SPOILERS --- But if you don't know the story of MACBETH yet - what's the deal?

In its own right THRONE OF BLOOD is a great film drenched in a palatable atmosphere, filled with terrific performances and unforgettable scenes. However, claims that is it is a faithful adaptation (in some cases the most faithful[!]) of MACBETH, despite its resetting to Japan, are so misguided you'd wonder if the philistines commenting on this film had ever read the play. For starters, any adaptation of MACBETH that doesn't begin with the big M kicking ass and taking names inherently loses points in my book, as the great tragedy of Macbeth is that he was a great warrior who was corrupted and destroyed by this own ambition. The opening battle of MACBETH is the only chance we get to see the great man in all his glory. The lack of this diminishes the following tragedy because rather than being the great warrior corrupted by his towering ambition Mifune's Washizu comes off as a bit of a weenie who is pushed around by his wife. Kurosawa's decision to remove most of the tragedies and predictions (Lady Macbeth's death, "For none of woman borne", the entire character of Macduff) that befall Macbeth and leaving in just the moving forest makes light of Macbeth's character and plight.
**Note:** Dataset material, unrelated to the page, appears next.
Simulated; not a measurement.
{"formula": "C3H10BaNO9P3", "space_group": "P-1", "property": "relaxed structure and formation energy", "method": {"name": "r²SCAN+rVV10", "program": "dft", "known_error": "On molecular and organic crystals with hydrogen in our tests, none with a Hubbard U, it put 14 formation energies 0.1 eV per atom below their measured enthalpies, and made volumes 5% too small, on average. Its competing phases and elements may have used any of our builds. Put on one zero, their energies agreed within 0.13 meV per atom in nine of ten, but about one magnetic run in fifty ended in another state."}, "notes": ["The hull is built from a list of measured and predicted phases of these elements, in the same method. Most of those were relaxed by a learned potential and then loosely by DFT, which in a few left the potential's cell as it was.", "The formation energy leaves out zero-point energy, which matters with so much hydrogen, and in our tests those of compounds rich in N–H bonds lay 0.06 to 0.19 eV per atom below their measured enthalpies.", "An organic compound can lie far above the hull and still keep, since its bonds change only over high barriers.", "The groups are judged by their atoms' distances, and leave out bonds to metals.", "A label such as C1 counts that element's sites, in the structure's order.", "Our list of phases has no other structure of this formula, so none was compared.", "The gap in r²SCAN+rVV10 is typically 20 to 30% too narrow, by our tests."], "structure": {"cell": {"a": 7.608, "b": 8.37, "c": 9.108, "alpha": 101.88, "beta": 96.12, "gamma": 107.34}, "sites": [["Ba", "2i", 0.1053, 0.2756, 0.4435], ["C", "2i", 0.0834, 0.7164, 0.1298], ["C", "2i", 0.3546, 0.6646, 0.0233], ["C", "2i", 0.4055, 0.8411, 0.2915], ["P", "2i", 0.0161, 0.1102, 0.8154], ["P", "2i", 0.2922, 0.6646, 0.8233], ["P", "2i", 0.3736, 0.6849, 0.4077], ["O", "2i", 0.0675, 0.0963, 0.6602], ["O", "2i", 0.1079, 0.6937, 0.8001], ["O", "2i", 0.1312, 0.0514, 0.1705], ["O", "2i", 0.186, 0.6486, 0.4557], ["O", "2i", 0.1985, 0.1665, 0.9389], ["O", "2i", 0.3059, 0.4972, 0.7307], ["O", "2i", 0.3734, 0.5089, 0.304], ["O", "2i", 0.4592, 0.8231, 0.8067], ["O", "2i", 0.4555, 0.2362, 0.4673], ["N", "2i", 0.2908, 0.787, 0.1337], ["H", "2i", 0.0221, 0.6531, 0.0107], ["H", "2i", 0.0577, 0.6237, 0.1999], ["H", "2i", 0.1741, 0.1255, 0.0351], ["H", "2i", 0.2926, 0.5354, 0.039], ["H", "2i", 0.314, 0.9011, 0.1005], ["H", "2i", 0.3741, 0.9523, 0.3545], ["H", "2i", 0.4476, 0.1152, 0.7207], ["H", "2i", 0.4979, 0.8006, 0.7043], ["H", "2i", 0.5043, 0.5044, 0.2871], ["H", "2i", 0.5066, 0.7022, 0.0529]], "relaxed_in": "r²SCAN+rVV10", "before_relaxation": {"source": "a measured one from the Crystallography Open Database", "space_group": "P-1", "cell": {"a": 7.638, "b": 8.483, "c": 9.142, "alpha": 101.77, "beta": 95.98, "gamma": 107.08}, "sites": [["Ba", "2i", 0.106, 0.2763, 0.4444], ["C", "2i", 0.0833, 0.7197, 0.1287], ["C", "2i", 0.3526, 0.6652, 0.0211], ["C", "2i", 0.4051, 0.838, 0.2895], ["P", "2i", 0.0143, 0.1087, 0.8144], ["P", "2i", 0.2914, 0.664, 0.8221], ["P", "2i", 0.3735, 0.686, 0.4064], ["O", "2i", 0.0639, 0.0961, 0.6604], ["O", "2i", 0.1085, 0.6914, 0.7971], ["O", "2i", 0.1306, 0.0501, 0.1708], ["O", "2i", 0.1872, 0.6515, 0.4538], ["O", "2i", 0.1957, 0.1623, 0.936], ["O", "2i", 0.3071, 0.5001, 0.7311], ["O", "2i", 0.3728, 0.5126, 0.3055], ["O", "2i", 0.455, 0.8199, 0.8061], ["O", "2i", 0.4572, 0.237, 0.4703], ["N", "2i", 0.2907, 0.7862, 0.1315], ["H", "2i", 0.0218, 0.6535, 0.0271], ["H", "2i", 0.059, 0.6447, 0.1967], ["H", "2i", 0.1706, 0.1259, 0.0095], ["H", "2i", 0.2978, 0.5511, 0.0334], ["H", "2i", 0.3163, 0.8944, 0.1042], ["H", "2i", 0.3812, 0.9376, 0.3453], ["H", "2i", 0.4648, 0.1267, 0.7204], ["H", "2i", 0.4696, 0.8044, 0.7174], ["H", "2i", 0.4747, 0.5128, 0.2896], ["H", "2i", 0.4866, 0.6945, 0.0463]]}}, "values": {"formation_energy_eV_per_atom": -1.328, "energy_above_hull_meV_per_atom": 116, "cohesive_energy_eV_per_atom": 4.65, "band_gap_eV": 6.42, "gap_is_direct": false, "least_direct_gap_eV": 6.45, "density_g_per_cm3": 2.71, "volume_Å3_per_atom": 9.87, "magnetic_order": "none", "covalent_groups_of_non_metals_per_formula_unit": {"C3H10NO9P3": 1}, "dimensions_of_bonding": 3, "is_polar": false, "nearest_neighbours_Å": {"O–H": 1.01, "N–H": 1.03, "C–H": 1.09, "P–O": 1.49, "Ba–O": 2.68}, "neighbours": {"Ba": "9 O at 2.68 to 2.97 Å", "C1, C2 and C3": "2 H at 1.09 Å (108 to 111° apart), 1 N at 1.50 to 1.51 Å and 1 P at 1.82 to 1.83 Å (N–C–P 112 to 119°)", "P1, P2 and P3": "3 O at 1.49 to 1.59 Å and 1 C at 1.82 to 1.83 Å", "O1 and O4": "1 P at 1.50 Å and 2 Ba at 2.68 to 2.97 Å", "O2 and O9": "1 P at 1.49 to 1.51 Å and 1 Ba at 2.71 to 2.77 Å", "O3 and O6": "1 H at 1.47 to 1.51 Å (bonded to another atom), 1 P at 1.52 Å and 1 Ba at 2.84 to 2.85 Å", "O5 and O8": "1 H at 1.01 to 1.02 Å and 1 P at 1.57 to 1.59 Å", "O7": "1 H at 1.03 Å, 1 P at 1.58 Å and 1 Ba at 2.96 Å", "N": "1 H at 1.03 Å and 3 C (2 at 1.50 and 1 at 1.51 Å)", "H1, H2, H4, H6, H7 and H10": "1 C at 1.09 Å", "H3 and H8": "1 O at 1.01 to 1.02 Å, facing 1 O at 1.51 to 1.63 Å (O–H···O 175 to 176°)", "H5": "1 N at 1.03 Å, facing 1 O at 2.20 Å (N–H···O 116°)", "H9": "1 O at 1.03 Å, facing 1 O at 1.47 Å (O–H···O 178°)"}, "lowest_mixture_of_other_formulas": [{"formula": "BaP2O6", "space_group": "P2_1/c", "share_of_atoms": 0.333, "formation_energy_eV_per_atom": -2.784, "structure_is_from": "the Materials Project"}, {"formula": "(NH4)4P4O12", "space_group": "Cmce", "share_of_atoms": 0.333, "formation_energy_eV_per_atom": -1.334, "structure_is_from": "the Materials Project"}, {"formula": "CH4", "space_group": "I-43m", "share_of_atoms": 0.278, "formation_energy_eV_per_atom": -0.258, "structure_is_from": "the Materials Project"}, {"formula": "C", "share_of_atoms": 0.056}], "energy_above_that_mixture_meV_per_atom": 116}, "measured": ["Measured at an unlisted temperature: a = 7.638 Å, b = 8.483 Å, c = 9.142 Å, α = 101.77°, β = 95.98° and γ = 107.08° (Weber et al., Inorganic Chemistry, 2012; COD 4330828). The relaxed volume is 2.3% smaller. In the measured cell, the relaxed fractional coordinates put every atom but H within 0.04 Å of its measured place, and every H within 0.27 Å. A measured place of H is often rough, above all where it was found with X-rays, which hardly see H and put it too near the atom that it is bonded to.", "Measured: volume 10.11 Å³/atom (293 K, diffraction)."], "notes_on_the_results": {"notes": ["DFT reaches this structure both by itself and after a learned potential has taken the relaxation's first steps. No distortion of lower symmetry was looked for, except any that an order of spins or orbitals brings, so the crystal may be unstable against one.", "Through its 9 O, Ba shares edges with 2 Ba and 2 P, and corners with 5 P. Through its 3 O, P1 shares an edge with 1 Ba, and a corner with 1 Ba. Through its 3 O, P2 shares corners with 2 Ba. Through its 3 O, P3 shares an edge with 1 Ba, and corners with 2 Ba. That count leaves out C and N.", "The formation energy is relative to bcc Ba, graphite, black P (measured enthalpies usually start from red P or else from white P, which lies higher), O₂ molecules, N₂ molecules and H₂ molecules.", "The relaxed crystal is itself among the listed phases, one from the Materials Project, and the Materials Project or the COD lists a sample in its space group.", "No moments survive from a start with parallel spins.", "The band gap is indirect, from the zone-boundary point k = (0, 0.5, −0.5) to Γ. The least direct gap lies at Γ. Here k is in the reciprocal axes of the conventional cell."]}, "run_times": {"relaxation_and_ground_state": ["The learned potential PET-MAD, first guess at the structure, which DFT may not use (54 atoms): 59 s on 4 vCPUs (AMD EPYC).", "r²SCAN+rVV10 single point, 3 runs (54 atoms): from 18 s to 24 s (both of those: 18 k-points, spin-polarised) on 16 vCPUs (AMD EPYC), summing to 65 s.", "r²SCAN+rVV10 relaxation, 2 runs (54 atoms, 18 k-points): 25 s (10 steps) and 25 s (9 steps) on 16 vCPUs (AMD EPYC).", "r²SCAN+rVV10 single point with band energies, 2 runs (54 atoms, 18 k-points): 19 s (bands at 37 k-points) and 40 s (bands at 106 k-points) on 16 vCPUs (AMD EPYC).", "Together these used 50 vCPU-minutes."]}}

By the pen of The Baird, Macbeth slowly loses his grip as events conspiring against him build up. And despite this, he continues to fight as the great warrior he is. In THRONE OF BLOOD, he sees trees moving and loses the plot completely before being shot by his own army. What the hell? How do any of these changes improve the story or character of Macbeth?

Stories must be adapted to bring them to the screen and if the changes improve a film (ie, FELLOWSHIP OF THE RING) those changes can be welcomed with open arms. But in the case of THRONE OF BLOOD someone should have asked Kurosawa "Dude, what makes you think you can improve upon Shakespeare?"